Through the Looking Glass Children's Book Reviews
Beast Feast : Poems
Poetry Picture Book
For ages 5 to 7
Harcourt, 1998 ISBN: 978-0152017378
Most of us tend to take a long time to say what we want to say. We don’t try to describe things in a concise way, and sometimes what we want to say or describe gets lost in the throng of words. In this collection, poet and illustrator, Douglas Florian, beautifully captures the nature or habits of twenty-one animals using very few words.
Often the poems are amusing.
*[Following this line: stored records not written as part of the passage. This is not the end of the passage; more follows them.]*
Relaxed structures: SiO2

In SiO2, a fraction x of the Si atoms was replaced by Ge. Every composition used one cell of 12 atoms with 4 of these sites, and the atoms and the lattice relaxed.

Si3GeO8 (P-4), relaxed in HSE06 (VASP):
{"group": "P-4", "cell": {"a": 5.016, "c": 7.431}, "sites": [["Ge", "1b", 0, 0, 0.5], ["O", "4h", 0.1076, 0.7419, 0.3657], ["O", "4h", 0.2493, 0.4055, 0.1206], ["Si", "1c", 0.5, 0.5, 0], ["Si", "2g", 0, 0.5, 0.2424]]}

SiGeO4 (I-4), relaxed in PBEsol+D3(BJ) (GPAW):
{"group": "I-4", "cell": {"a": 4.88, "c": 7.436}, "sites": [["Ge", "2c", 0, 0.5, 0.25], ["O", "8g", 0.1501, 0.2384, 0.1203], ["Si", "2a", 0, 0, 0]]}

SiGe3O8 (P-4), relaxed in HSE06 (VASP):
{"group": "P-4", "cell": {"a": 5.069, "c": 7.564}, "sites": [["Ge", "1d", 0.5, 0.5, 0.5], ["Ge", "2g", 0, 0.5, 0.2429], ["O", "4h", 0.1186, 0.2404, 0.1169], ["O", "4h", 0.251, 0.633, 0.3707], ["Si", "1a", 0, 0, 0]]}

SiGe3O8 (P-4), relaxed in PBEsol (VASP):
{"group": "P-4", "cell": {"a": 5.015, "c": 7.52}, "sites": [["Ge", "1d", 0.5, 0.5, 0.5], ["Ge", "2g", 0, 0.5, 0.2434], ["O", "4h", 0.1335, 0.24, 0.1171], ["O", "4h", 0.251, 0.6492, 0.371], ["Si", "1a", 0, 0, 0]]}

GeO2 (I-42d), relaxed in PBEsol+D3(BJ) (GPAW):
{"group": "I-42d", "cell": {"a": 4.99, "c": 7.47}, "sites": [["Ge", "4a", 0, 0, 0], ["O", "8d", 0.1682, 0.25, 0.125]]}

Relaxed structures: P42/mnm RuO2(101) on P-3m1 Ta2C(01-11)

2 cells of RuO2(101) on 3 of Ta2C(01-11), with [1-1-1] along [10-1-1]; the film is strained by +4.2% and +3.2% in the plane and −2.9% along its normal. The learned potential PET-MAD placed the film on the substrate, for up to three pairs of terminations. DFT then relaxed up to 6 Å on each side of the interface, with the rest of the substrate held and the rest of the film rigid, and the same atoms of each slab alone.

The strained slab of P42/mnm RuO2(101) alone (40 O and 20 Ru atoms), relaxed in r2SCAN+rVV10:
60
Lattice="4.6539 5.6192 0 -4.6539 5.6192 0 0 0 25.6" pbc="T T F"
O -1.786 4.066 7.248
O 2.868 4.066 7.248
O -2.079 6.876 7.249
O 2.574 6.876 7.249
Ru -0.917 2.559 7.927
Ru -2.949 5.368 7.927
Ru 1.705 5.368 7.927
Ru -0.917 8.178 7.927
O 0.193 0.842 8.572
O 0.595 3.651 8.572
O 0.193 6.461 8.572
O 0.595 9.271 8.572
O -1.678 2.332 9.658
O -2.188 5.142 9.658
O 2.466 5.142 9.658
O -1.679 7.951 9.658
Ru 1.531 3.5 10.327
Ru -0.743 6.309 10.327
Ru 3.91 6.309 10.327
Ru 1.531 9.119 10.327
O 0.67 1.839 11.048
O 0.117 4.649 11.048
O 0.67 7.458 11.048
O 0.118 10.268 11.048
O -2.222 3.329 12.097
O 2.432 3.329 12.097
O -1.645 6.139 12.097
O 3.009 6.139 12.097
Ru -0.769 4.461 12.805
Ru -3.097 7.271 12.805
Ru 1.557 7.271 12.805
Ru -0.769 10.08 12.805
O 0.074 2.775 13.505
O -3.939 5.582 13.507
O 0.715 5.582 13.507
O 0.074 8.395 13.505
O -1.64 4.267 14.563
O 3.014 4.267 14.563
O -2.224 7.074 14.562
O 2.43 7.074 14.562
Ru -0.804 2.603 15.28
Ru -3.06 5.412 15.279
Ru 1.594 5.412 15.279
Ru -0.804 8.222 15.28
O 0.129 0.952 15.948
O 0.129 6.571 15.948
O 0.661 3.76 15.951
O 0.661 9.379 15.951
O -1.733 2.501 17.046
O -2.133 5.313 17.044
O 2.521 5.313 17.044
O -1.733 8.12 17.046
Ru -0.62 0.773 17.685
Ru 1.413 3.582 17.686
Ru -0.62 6.392 17.685
Ru 1.414 9.201 17.686
O 0.537 2.08 18.368
O 0.256 4.892 18.365
O 0.537 7.7 18.368
O 0.256 10.512 18.365

Relaxed structures: Fm-3m Cu(110) on P2/c ScNbO4(110)

4 cells of Cu(110) on 1 of ScNbO4(110), with [1-10] along [001]; the film is strained by +4.4% and +0.7% in the plane and −1.7% along its normal. The learned potential PET-MAD placed the film on the substrate, for up to three pairs of terminations. DFT then relaxed up to 6 Å on each side of the interface, with the rest of the substrate held and the rest of the film rigid, and the same atoms of each slab alone.

The interface (Cu40Nb10O40Sc10), relaxed in r2SCAN+rVV10:
100
Lattice="5.0889 0 0 -0.0962 7.4417 0 0 0 43.2" pbc="T T F"
O 3.832 0.839 6.507
O 4.315 4.289 6.563
Sc 4.082 6.288 7.144
Nb 3.822 2.581 7.239
O 2.097 2.981 7.632
O 0.758 6.882 7.74
O 4.709 2.303 8.879
O 3.103 5.982 8.874
Sc 1.402 3.164 9.506
Nb 1.427 6.907 9.455
O 2.261 1.176 9.706
O 0.499 4.988 9.741
O 4.894 7.287 10.531
O 3.152 3.673 10.58
Sc 3.98 1.618 10.799
Nb 3.972 5.343 10.807
O 2.365 6.351 11.314
O 0.609 2.643 11.434
O 4.734 5.283 12.52
O 3.023 1.581 12.615
Nb 1.417 2.604 13.129
Sc 1.369 6.321 13.132
O 0.478 0.673 13.386
O 2.19 4.303 13.352
O 4.899 2.946 14.222
O 3.091 6.758 14.256
Nb 3.961 1.015 14.479
Sc 3.913 4.74 14.475
O 2.355 2.038 14.993
O 0.547 5.778 15.088
O 4.734 0.959 16.191
O 2.926 4.699 16.286
Sc 1.369 1.997 16.804
Nb 1.32 5.722 16.8
O 2.094 7.421 17.023
O 0.382 3.791 17.057
O 3.091 2.433 17.928
O 4.803 6.064 17.894
Sc 3.913 0.416 18.147
Nb 3.865 4.132 18.15
O 2.259 5.156 18.665
O 0.547 1.454 18.76
O 4.643 4.041 19.86
O 2.95 0.409 19.959
Nb 1.36 1.442 20.459
Sc 1.242 5.135 20.467
O 2.113 3.141 20.655
O 0.301 6.951 20.779
O 2.957 5.554 21.57
O 4.965 1.736 21.766
Sc 3.853 3.515 21.83
Nb 3.749 7.221 21.853
O 2.382 1.029 22.296
O 0.402 4.626 22.362
O 4.362 7.194 23.606
O 3.017 3.735 23.673
Sc 1.007 0.928 23.788
Nb 1.418 4.585 23.985
O 1.766 6.45 24.069
O 0.481 2.8 24.345
Cu 3.959 2.987 25.627
Cu 4.075 6.651 25.672
Cu 1.477 2.809 26.033
Cu 1.548 6.626 25.971
Cu 0.226 4.785 26.898
Cu 0.27 0.972 27.02
Cu 2.855 1.045 26.977
Cu 2.771 4.723 26.973
Cu 4.103 2.892 28.144
Cu 3.994 6.582 28.155
Cu 1.549 2.884 28.344
Cu 1.473 6.608 28.31
Cu 0.21 4.747 29.433
Cu 0.259 1.021 29.476
Cu 2.838 1.025 29.469
Cu 2.775 4.748 29.465
Cu 1.511 2.887 30.734
Cu 4.051 2.895 30.674
Cu 1.458 6.605 30.726
Cu 4.013 6.601 30.675
Cu 0.258 1.027 31.942
Cu 2.802 1.027 31.942
Cu 0.21 4.747 31.942
Cu 2.754 4.747 31.942
Cu 1.508 2.887 33.16
Cu 4.053 2.887 33.16
Cu 1.46 6.608 33.16
Cu 4.005 6.608 33.16
Cu 0.265 1.026 34.362
Cu 2.809 1.026 34.362
Cu 0.217 4.747 34.362
Cu 2.761 4.747 34.362
Cu 1.512 2.885 35.662
Cu 4.056 2.885 35.662
Cu 1.463 6.605 35.662
Cu 4.008 6.605 35.662
Cu 0.262 1.024 36.741
Cu 2.806 1.024 36.741
Cu 0.214 4.745 36.741
Cu 2.758 4.745 36.741

The strained slab of Fm-3m Cu(110) alone (Cu40), relaxed in r2SCAN+rVV10:
40
Lattice="5.0889 0 0 -0.0962 7.4417 0 0 0 24" pbc="T T F"
Cu 1.462 2.907 6.528
Cu 4.006 2.907 6.528
Cu 1.414 6.628 6.528
Cu 3.958 6.628 6.528
Cu 0.214 1.047 7.617
Cu 2.758 1.047 7.617
Cu 0.166 4.768 7.617
Cu 2.71 4.768 7.617
Cu 1.462 2.907 8.909
Cu 4.006 2.907 8.909
Cu 1.414 6.628 8.909
Cu 3.958 6.628 8.909
Cu 0.213 1.047 10.124
Cu 2.757 1.047 10.124
Cu 0.165 4.768 10.124
Cu 2.709 4.768 10.124
Cu 1.46 2.908 11.373
Cu 4.004 2.908 11.373
Cu 1.411 6.628 11.373
Cu 3.956 6.628 11.373
Cu 0.211 1.047 12.612
Cu 2.755 1.047 12.612
Cu 0.163 4.768 12.612
Cu 2.707 4.768 12.612
Cu 1.461 2.908 13.83
Cu 4.006 2.908 13.83
Cu 1.413 6.628 13.83
Cu 3.958 6.628 13.83
Cu 0.218 1.047 15.032
Cu 2.762 1.047 15.032
Cu 0.17 4.768 15.032
Cu 2.714 4.768 15.032
Cu 1.464 2.905 16.332
Cu 4.009 2.905 16.332
Cu 1.416 6.626 16.332
Cu 3.961 6.626 16.332
Cu 0.215 1.044 17.411
Cu 2.759 1.044 17.411
Cu 0.166 4.765 17.411
Cu 2.711 4.765 17.411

For example in The Anteater we are told that this animal has a “long and tacky tongue,” which goes “snaking from its snout.” The anteater uses this tongue to snag termites, a thousand of which go “riding in” to the anteater’s mouth, but none come “riding out.”
In the shortest of the poems Douglas Florian often tweaks the words he uses, and the result is clever and amusing. In The Rhea he tells us that this large bird is “rheally” strange. It is just like an ostrich that has been “rhearranged.”
Sometimes the poem is told from the animal’s point of view, and sometimes the poet himself expresses an opinion. In The Pigeon, he admits that he does not “Love the pigeon” but he does “like it” because the bird has its own way of doing things. It bobs its head when it walks, and pigeons are brave creatures, who may even we willing to sit on one’s shoulder.
There are some poems that tell us exactly what the animal in question is like. For example we learn that toads, the “squat and plump” relative of the frog, does not jump very often. It is a nocturnal creature that hunts during the night and that “hops into an earthy borrow” to nap until it is time to hunt again.
With poems that amuse, intrigue, and inform, this is a collection that young readers will enjoy sharing with friends and family members.